• **Exercise requirements**:
Transcribe verbatim the span of lines that opens with the line containing "DFT-HSE06 run on" and closes with the last line of the data below.

=== Begin Enclosure ===

Calculated properties

triclinic CsC8Te (P-1, #2) by r²SCAN+rVV10 => V/N 19 Å^3/atom
brannerite-type ZnV2O6 (C2/m) by HSE06 hybrid DFT => theoretical band-gap energy 3.8 eV [observed: band gap = 2.09 eV (powder, diffuse reflectance)]
α-divanadium pentoxide by HSE06 hybrid DFT => theoretical band-gap energy 3.4 eV [observed: band gap = 2.2 eV]
hexagonal ThMg35B72 (P6/mmm, #191) by r2SCAN meta-GGA => formation energy per atom -0.2 eV atom⁻¹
Computed values

In8P3As5 (P2); GFN1-xTB (tight binding) (remark: without LO-TO splitting); maximum zone-center phonon frequency (no LO-TO splitting) 336 cm^-1
magnesium orthotitanate (Mg2TiO4) (P-3m1); rigid-ion Morse (force field) (remark: without LO-TO splitting); maximum zone-center phonon frequency (no LO-TO splitting) 832 cm^-1; vs experiment: Mg2TiO4 (alloy, Fd-3m): highest zone-centre phonon 728 cm⁻¹ (Raman spectroscopy)
AuInSb2 (P-4m2); PBE (remark: without LO-TO splitting); maximum zone-center phonon frequency (no LO-TO splitting) 162 cm^-1
CuPt-ordered GaInSb2, +1.5% (0001) biaxial strain; PET-OMat-S (machine-learned potential) (remark: without LO-TO splitting); maximum zone-center phonon frequency (no LO-TO splitting) 189 cm^-1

DFT-HSE06 run on Al₂VO₄ in I4̄2d, #122 finished: calculated least direct gap = 2.45 eV, density = 4.20 g/cm³, energy above competing phases = 17 meV/atom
Simulation summary

Cd2SeTe [Cm] | bond-order (force field) | average volume per atom 31 A^3/atom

DFT results

In the lab, RbBH4 (Fm-3m) shows a bulk modulus of 14.5 GPa. Within optB86b-vdW, cubic rubidium borohydride in F$\bar{4}$3m is found to have a bulk modulus B of 15 GPa.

=== End Enclosure ===

• **Solution**:
DFT-HSE06 run on Al₂VO₄ in I4̄2d, #122 finished: calculated least direct gap = 2.45 eV, density = 4.20 g/cm³, energy above competing phases = 17 meV/atom
Simulation summary

Cd2SeTe [Cm] | bond-order (force field) | average volume per atom 31 A^3/atom

DFT results

In the lab, RbBH4 (Fm-3m) shows a bulk modulus of 14.5 GPa. Within optB86b-vdW, cubic rubidium borohydride in F$\bar{4}$3m is found to have a bulk modulus B of 15 GPa.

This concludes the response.